Statalist


[Date Prev][Date Next][Thread Prev][Thread Next][Date Index][Thread Index]

st: AW: RE: AW: Count special characters


From   "Martin Weiss" <martin.weiss1@gmx.de>
To   <statalist@hsphsun2.harvard.edu>
Subject   st: AW: RE: AW: Count special characters
Date   Thu, 17 Sep 2009 14:30:46 +0200

<> 


To appreciate the full meaning of the -noccur- code, it makes a lot of sense
to rummage through -help whatsnew-, which shows that the -index()- function
was renamed to -strpos()- from -version- 8 to 9... 


HTH
Martin


-----Ursprüngliche Nachricht-----
Von: owner-statalist@hsphsun2.harvard.edu
[mailto:owner-statalist@hsphsun2.harvard.edu] Im Auftrag von Nick Cox
Gesendet: Donnerstag, 17. September 2009 14:09
An: statalist@hsphsun2.harvard.edu
Betreff: st: RE: AW: Count special characters

Martin's guess at what Andrea means resembles mine. Let's spell out the
low-level logic implemented more generally in -egen, noccur()- (by Nick
Winter) and -egen, nss()- within -egenmore- from SSC. 

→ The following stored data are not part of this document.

A fitted model's guesses.

At the ML-r2SCAN+rVV10 level, Ho3Ga4 (Immm) (remark: 4f levels left out) shows a predicted band gap of 0.00 eV. According to ML-r2SCAN+rVV10, a-Se-Ti (31 at.% Ti, balance Se) (remark: a learned potential made the glass) has a material density of 4.40 g/cm3. At the ML-r2SCAN level, the Mg2NiGe65Ir2 (1 1 0) surface (I4/mmm) shows a surface energy γ of 0.98 J/m². According to ML-r2SCAN+rVV10 with HSE06 band edges, a Cu3TaTe4 (110)/MgO2H2 (0001) heterostructure, lattice match 2 has a valence band step from MgO2H2 to Cu3TaTe4 of 2.56 eV. According to ML-r2SCAN+rVV10 with HSE06 band edges, P-4m2 InGaAs2(100) [zincblende (110)] on Fm-3m ThO2(110) has a valence band step from ThO2 to InGaAs2 of 3.38 eV. At the ML-HSE06 level, the Ba3FeHO4 (3 1 0) surface (I4/mcm) (from the bulk band edges) shows an ionization potential of 3.61 eV. According to ML-HSE06, Ag2SnRhF7 (Cmcm) has a predicted band gap of 3.02 eV. At the ML-HSE06 + spin-orbit coupling level, a Ga0.6875In0.3125Sb/InSb0.0625As0.9375 heterostructure (substrate: GaAs(001)) (remark: this method failed a lab check) shows a valence band step from InAs0.9375Sb0.0625 to In0.3125Ga0.6875Sb of 0.81 eV. According to ML-r2SCAN, an isolated Ru solute atom in face-centered cubic rhodium has a solution energy referenced to the solute's elemental chemical potential of 0.11 eV. At the ML-r2SCAN level, the ordered Cd0.5Zn1.5N (10-12) surface (P6_3/mmc) shows a surface energy γ of 0.68 J/m². At the ML-r2SCANh level, Ra2InSbO6 (Fm-3m) shows an electronic dielectric constant of 4.16. At the ML-r2SCAN+rVV10 level, PtAl3 (P4_2/mnm) shows a bulk elastic modulus of 129 GPa. According to ML-r2SCAN+rVV10 with HSE06 band edges, a GeS (100)/BeO (10-10) heterostructure has a valence band step from BeO to GeS of 3.52 eV. At the ML-r2SCAN level, the Pb3La2N4 (0 0 1) surface (C2/m) shows a surface energy γ of 0.12 J/m². At the ML-HSE06 level, a zirconium substitutional on yttrium (Zr_Y) in Y3BiO3 (C2/m) (remark: further charges may be stable) shows a charge-state transition level (1+/0) referenced to the VBM of 0.19 eV. According to ML-r2SCAN, a dilute Se solute in Cr (Im-3m) has a solution energy referenced to the solute's elemental chemical potential of 1.61 eV. According to ML-r2SCAN+rVV10, Na2CaNpTe4 (P2/m) has a hole effective mass mh* of 1.13 mₑ. At the ML-r2SCAN+rVV10 with HSE06 band edges level, Pd (110) deposited on Ca4P2O (001) (remark: this method failed a lab check) shows a Schottky barrier to the conduction band of 0.81 eV. At the ML-r2SCAN level, Li13Ni4Ga3 (P4_2/nmc) shows a predicted band gap of 0.00 eV. At the ML-HSE06 level, C on O's site in Y2Si2O7 (P21/c) (remark: further charges may be stable) shows a charge-state transition level (0/1−) referenced to the VBM of 3.76 eV. According to ML-r2SCAN+rVV10, TaN (100)/monolayer MoSi2N4 has a work per unit area to rigidly separate the interface of 0.85 J/m². According to ML-HSE06 on a learned potential's paths, interstitial sodium diffusion in NaAgC5O5·2H2O (Pbcm) (ion charge: 2, path: the easiest) has a migration barrier Em of 0.36 eV. At the ML-r2SCAN+rVV10 with HSE06 band edges level, Ta2Se (001) deposited on InGaAs2 (100) [zincblende (110)] (remark: this method failed a lab check) shows a Schottky barrier to the conduction band of -0.16 eV. According to ML-r2SCAN+rVV10 with HSE06 band edges, P4/nmm PrSF(001) on I4/mmm SrO2(001) (remark: 4f levels left out) has a valence band step from SrO2 to PrSF of -0.39 eV. At the ML-r2SCAN with HSE06 band edges level, a lithium substitutional on calcium (Li_Ca) in SrCaSn (Pnma) (remark: further charges may be stable) shows a charge-state transition level (0/1−) referenced to the VBM of 0.00 eV. According to ML-r2SCAN+rVV10, amorphous Zn58Ni25Zr17 oxide (remark: a learned potential made the glass) has a formation energy E_f of -2.02 eV per atom. At the ML-r2SCAN level, LaFeSb4 (P2/m) shows a G of 34.4 GPa. At the ML-r2SCAN level, the DyGe6Se8 (11-20) surface (R-3) shows an oxygen adsorption energy calculated with the r²SCAN functional of 0.35 eV. According to ML-r2SCAN, BeRe4Au (I222) has an unscreened plasma frequency of 4.22 eV. At the ML-r2SCAN+rVV10 with HSE06 band edges level, TaN (100)/monolayer WSSe (Se side down) (remark: this method failed a lab check) shows a Schottky barrier to the conduction band of 0.43 eV. According to ML-r2SCAN+rVV10, Sb and Ca on each other's sites in K2CaMgSb2 (P-4m2) (charge: 0) has a swap energy ΔE_swap for two nearby atoms of 3.77 eV. According to ML-r2SCAN+rVV10, P63/mmc Ti(10-10) on P21/c Pd7Se2(100) (remark: this method failed a lab check) has an interfacial work of separation of 4.86 J/m².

{"compound": "Ge/Si0.25Ge0.6875Sn0.0625 on InP(001)", "method": "ML-HSE06 + SOC", "predicted band gap Eg of the first layer [eV]": 0.312}
{"compound": "Al0.4375Ga0.5625N/In0.0625Al0.9375N on In0.125Al0.875N(0001)", "method": "ML-HSE06 + SOC", "predicted band gap Eg of the first layer [eV]": 4.22}
{"compound": "InGaAs (75% In)/MgSSe (6.25% Se) heterojunction (substrate: ZnSe(001))", "method": "ML-HSE06 + SOC", "predicted band gap Eg of the first layer [eV]": 0.498}
{"compound": "Si0.78125Ge0.21875/Ge on AlP(001)", "method": "ML-HSE06 + SOC", "predicted band gap Eg of the first layer [eV]": 1.09}
{"compound": "ZnCdSe (12.5% Zn)/ZnSeTe (75% Te) heterojunction (substrate: MgS0.5625Se0.4375(001))", "method": "ML-HSE06 + SOC", "predicted band gap Eg of the first layer [eV]": 1.40}
{"compound": "GaAs0.25Sb0.75/Zn0.5Cd0.5Se0.6875Te0.3125 on GaAs(001)", "method": "ML-HSE06 + SOC", "predicted band gap Eg of the first layer [eV]": 0.63}
{"compound": "InGaAs (31.25% In)/InAlP (31.25% In) heterojunction (substrate: InAs(001))", "method": "ML-HSE06 + SOC", "predicted band gap Eg of the first layer [eV]": 0.261}
{"compound": "InGaP (75% In)/In0.5625Al0.4375As0.375Sb0.625 heterojunction (substrate: InAs(001))", "method": "ML-HSE06 + SOC", "predicted band gap Eg of the first layer [eV]": 0.79}
{"compound": "InGaAs (50% In)/AlGaAs (62.5% Al) heterojunction (substrate: GaP(001))", "method": "ML-HSE06 + SOC", "predicted band gap Eg of the first layer [eV]": 0.75}
{"compound": "AlGaP (18.75% Al)/AlP heterojunction (substrate: InP(001))", "method": "ML-HSE06 + SOC", "predicted band gap Eg of the first layer [eV]": 0.89}
{"compound": "GaAs0.5Sb0.5/In0.0625Al0.75Ga0.1875As on GaAs(001)", "method": "ML-HSE06 + SOC", "predicted band gap Eg of the first layer [eV]": 0.85}
{"compound": "Si0.875Ge0.0625Sn0.0625/SnGe (43.75% Ge) heterojunction (substrate: Si0.75Ge0.25(001))", "method": "ML-HSE06 + SOC", "predicted band gap Eg of the first layer [eV]": 0.90}
{"compound": "Ge/In0.5625Al0.4375P on GaAs(001)", "method": "ML-HSE06 + SOC", "predicted band gap Eg of the first layer [eV]": 0.72}
{"compound": "InAs0.0625P0.9375/In0.25Al0.1875Ga0.5625As0.6875Sb0.3125 on InP(001)", "method": "ML-HSE06 + SOC", "predicted band gap Eg of the first layer [eV]": 1.31}
{"compound": "MgSeTe (87.5% Te)/ZnSeTe (87.5% Te) heterojunction (substrate: CdTe(001))", "method": "ML-HSE06 + SOC", "predicted band gap Eg of the first layer [eV]": 2.77}
{"compound": "InAs0.9375Sb0.0625/In0.25Al0.75As0.4375Sb0.5625 on InP(001)", "method": "ML-HSE06 + SOC", "predicted band gap Eg of the first layer [eV]": 0.232}
{"compound": "GaAsSb (62.5% Sb)/In0.8125Ga0.1875As0.625P0.375 heterojunction (substrate: AlAs0.71Sb0.29(110))", "method": "ML-HSE06 + SOC", "predicted band gap Eg of the first layer [eV]": 0.68}
{"compound": "MgSSe (81.25% Se)/CdSSe (12.5% Se) heterojunction (substrate: InAs0.5625P0.4375(001))", "method": "ML-HSE06 + SOC", "predicted band gap Eg of the first layer [eV]": 3.46}
{"compound": "InAlAs (56.25% In)/Al0.6875Ga0.3125As0.4375Sb0.5625 heterojunction (substrate: InP(001))", "method": "ML-HSE06 + SOC", "predicted band gap Eg of the first layer [eV]": 1.29}
{"compound": "InAsP (81.25% P)/InAsP (6.25% P) heterojunction (substrate: InP(001))", "method": "ML-HSE06 + SOC", "predicted band gap Eg of the first layer [eV]": 1.17}
{"compound": "In0.6875Ga0.3125As0.25P0.75/AlPSb (6.25% Sb) heterojunction (substrate: GaAs(001))", "method": "ML-HSE06 + SOC", "predicted band gap Eg of the first layer [eV]": 1.33}
{"compound": "In0.125Al0.625Ga0.25As0.5Sb0.5/In0.3125Al0.6875As on Hg0.0625Cd0.9375S(001)", "method": "ML-HSE06 + SOC", "predicted band gap Eg of the first layer [eV]": 1.48}
{"compound": "In0.125Al0.3125Ga0.5625As/GaAs heterojunction (substrate: GaAs0.9375Sb0.0625(110))", "method": "ML-HSE06 + SOC", "predicted band gap Eg of the first layer [eV]": 1.57}
{"compound": "In0.6875Al0.3125As0.8125P0.1875/In0.125Al0.3125Ga0.5625P heterojunction (substrate: In0.25Al0.75As(001))", "method": "ML-HSE06 + SOC", "predicted band gap Eg of the first layer [eV]": 1.22}
{"compound": "InAsSb (6.25% Sb)/GaAsSb (43.75% Sb) heterojunction (substrate: In0.375Al0.625As(001))", "method": "ML-HSE06 + SOC", "predicted band gap Eg of the first layer [eV]": 0.232}
{"compound": "In0.625Al0.375As0.875Sb0.125/In0.125Al0.75Ga0.125As0.0625P0.0625Sb0.875 on ZnTe(001)", "method": "ML-HSE06 + SOC", "predicted band gap Eg of the first layer [eV]": 0.76}
{"compound": "CdSe/CdSeTe (37.5% Te) heterojunction (substrate: InP(001))", "method": "ML-HSE06 + SOC", "predicted band gap Eg of the first layer [eV]": 1.31}
{"compound": "Zn0.75Mg0.25Se0.25Te0.75/CdSSe (56.25% Se) heterojunction (substrate: GaSb(110))", "method": "ML-HSE06 + SOC", "predicted band gap Eg of the first layer [eV]": 1.93}
{"compound": "InAs/Al0.8125Ga0.1875As0.0625Sb0.9375 heterojunction (substrate: GaSb(001))", "method": "ML-HSE06 + SOC", "predicted band gap Eg of the first layer [eV]": 0.258}
{"compound": "Si0.75Ge0.25/AlAs0.4375P0.5Sb0.0625 on Si(110)", "method": "ML-HSE06 + SOC", "predicted band gap Eg of the first layer [eV]": 0.94}
{"compound": "ZnSTe (81.25% Te)/CdS0.25Se0.6875Te0.0625 heterojunction (substrate: ZnTe(001))", "method": "ML-HSE06 + SOC", "predicted band gap Eg of the first layer [eV]": 1.71}
{"compound": "In0.875Al0.0625Ga0.0625Sb/InGaSb (93.75% In) heterojunction (substrate: In0.75Al0.25Sb(110))", "method": "ML-HSE06 + SOC", "predicted band gap Eg of the first layer [eV]": 0.153}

Output of a DFT surrogate for real and hypothetical materials:

We ran ML-r2SCAN with HSE06 band edges on a Li interstitial in ScNiSb (F-43m, no. 216) (growth conditions most conducive to defect formation) (remark: further charges may be stable) and found that its formation energy with Fermi level in mid gap is 1.17 eV. When substitutional F on the O site in ordered Sn0.75Ge0.25O2 (Immm, no. 71) (growth conditions most conducive to defect formation) is calculated with ML-r2SCAN with HSE06 band edges (remark: further charges may be stable), the formation energy with Fermi level in mid gap is -1.07 eV. We ran an ML model of the study of a defect (r2SCAN, against HSE06's band edges, with one trapped carrier's self-interaction removed) on substitutional Si on the Al site in ZnAlPS (R3m, no. 160) (remark: further charges may be stable) and found that its defect's formation energy in mid-gap, under the growth that favours it is 0.16 eV. When a S monovacancy in YAgS4 (P4/nbm, no. 125) (growth conditions most conducive to defect formation) is calculated with ML-r2SCAN with HSE06 band edges (remark: further charges may be stable), the formation energy with Fermi level in mid gap is 0.92 eV. We ran ML-r2SCAN with HSE06 band edges on Si on Be's site in Be2SnSiP4 (I-4) (in the growth that favours it most) (remark: further charges may be stable) and found that its formation energy with Fermi level in mid gap is 0.62 eV. When substitutional N on the O site in Sr6CaSn(BO3)6 (R-3, no. 148) (growth conditions most conducive to defect formation) is calculated with ML-r2SCAN with HSE06 band edges (remark: further charges may be stable), the formation energy with Fermi level in mid gap is 2.61 eV. We ran ML-r2SCAN with HSE06 band edges on substitutional N on the Se site in K3BiSe4 (Pnma, no. 62) (growth conditions most conducive to defect formation) (remark: further charges may be stable) and found that its formation energy with Fermi level in mid gap is 4.10 eV. When a H interstitial in Sr2P7I (P2_13, no. 198) is calculated with an ML model of the study of a defect (r2SCAN, against HSE06's band edges) (remark: further charges may be stable), the defect's formation energy in mid-gap, under the growth that favours it is 1.41 eV. When substitutional Al on the Zn site in ordered ZnSiSb0.5As1.5 (C2, no. 5) is calculated with an ML model of the study of a defect (r2SCAN, against HSE06's band edges) (remark: further charges may be stable), the defect's formation energy in mid-gap, under the growth that favours it is 0.65 eV. We ran ML-r2SCAN with HSE06 band edges on an Y-on-Nb antisite in YNbO4 (I4_1/a, no. 88) (growth conditions most conducive to defect formation) (remark: further charges may be stable) and found that its formation energy with Fermi level in mid gap is -0.20 eV. We ran ML-r2SCAN with HSE06 band edges on substitutional Ho on the Ca site in titanite-type CaAlSiO4F (growth conditions most conducive to defect formation) (remark: further charges may be stable) and found that its formation energy with Fermi level in mid gap is -0.24 eV. We ran ML-r2SCAN with HSE06 band edges on a Se interstitial in CdBe2Se3 (Fdd2, no. 43) (growth conditions most conducive to defect formation) (remark: further charges may be stable) and found that its formation energy with Fermi level in mid gap is 2.33 eV. When a Po monovacancy in Ba2YGaPo5 (Cmc2_1, no. 36) (growth conditions most conducive to defect formation) is calculated with ML-r2SCAN+rVV10 with HSE06 band edges (remark: further charges may be stable), the formation energy with Fermi level in mid gap is 1.17 eV. We ran an ML model of the study of a defect (r2SCAN, against HSE06's band edges) on Sb on Te's site in Al2GeTe (I-42d) (remark: further charges may be stable) and found that its defect's formation energy in mid-gap, under the growth that favours it is 0.21 eV. When Fe on Sr's site in SrV2O6 (C2/m) (in the growth that favours it most) is calculated with ML-r2SCAN with HSE06 band edges (remark: further charges may be stable), the formation energy with Fermi level in mid gap is 1.07 eV. We ran ML-r2SCAN with HSE06 band edges on a Ti-on-Hf antisite in ordered Hf0.5Ti0.5S2 (Cmmm, no. 65) (growth conditions most conducive to defect formation) (remark: further charges may be stable) and found that its formation energy with Fermi level in mid gap is 0.18 eV. When substitutional In on the Si site in ordered Ge0.75Si0.25 (P-4m2, no. 115) is calculated with an ML model of the study of a defect (r2SCAN, against HSE06's band edges) (remark: further charges may be stable), the defect's formation energy in mid-gap, under the growth that favours it is 0.65 eV. We ran ML-r2SCAN with HSE06 band edges on substitutional vanadium on the Sr site in ordered Ba0.75Sr2.25GeO (P2_12_12_1, no. 19) (growth conditions most conducive to defect formation) (remark: further charges may be stable) and found that its formation energy with Fermi level in mid gap is 2.24 eV. When substitutional Nb on the Sr site in Sr2Mg3S5 (P3, no. 143) (growth conditions most conducive to defect formation) is calculated with ML-r2SCAN+rVV10 with HSE06 band edges (remark: further charges may be stable), the formation energy with Fermi level in mid gap is 1.45 eV. When substitutional S on the Sb site in half-Heusler ZrRhSb (growth conditions most conducive to defect formation) is calculated with ML-r2SCAN with HSE06 band edges (remark: further charges may be stable), the formation energy with Fermi level in mid gap is 1.82 eV. When a Bi-on-Zn antisite in CuZn2BiS4 (I-42m, no. 121) (growth conditions most conducive to defect formation) is calculated with ML-r2SCAN with HSE06 band edges (remark: further charges may be stable), the formation energy with Fermi level in mid gap is 0.98 eV. When substitutional vanadium on the Al site in ordered In0.5Al0.5P (R3m, no. 160) (growth conditions most conducive to defect formation) is calculated with ML-r2SCAN with HSE06 band edges (remark: further charges may be stable), the formation energy with Fermi level in mid gap is 1.29 eV. We ran ML-r2SCAN with HSE06 band edges on substitutional Co on the Er site in KErO2 (R-3m, no. 166) (growth conditions most conducive to defect formation) (remark: further charges may be stable) and found that its formation energy with Fermi level in mid gap is 1.06 eV. When a Br-on-O antisite in CdAsO3Br (P2_1/c, no. 14) (growth conditions most conducive to defect formation) is calculated with ML-r2SCAN+rVV10 with HSE06 band edges (remark: further charges may be stable), the formation energy with Fermi level in mid gap is 1.49 eV.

By the way, I can't improve on the explanation in -egenmore-'s help:

"The inclusion of noccur() and nss(), two almost identical functions,
was an act of sheer inadvertence by the maintainer."

In the case of a single desired character, the low-level logic is very
simple: 

initialise: count <- 0 

loop from the start to the end of a string { 
	look at each character 
	if it's the desired character { count <- count + 1 } 
}

What is nice is that this loop can be extended automatically to all the
observations in a variable. 

Thus in Martin's example, a low-level way to get the counts is 

gen numberofocc = 0 

qui forval j = 1/30 { 
	replace numberofocc = numberofocc + (substr(mystr, `j', 1) ==
"|") 
}

Here the 30 is large enough to get at the last character in the longest
string. This is really _much less_ code than using -egen- because of the
code that the call to -egen- implies.

Note that 

local maxposs = real(substr("`: type mystr'", 4, .))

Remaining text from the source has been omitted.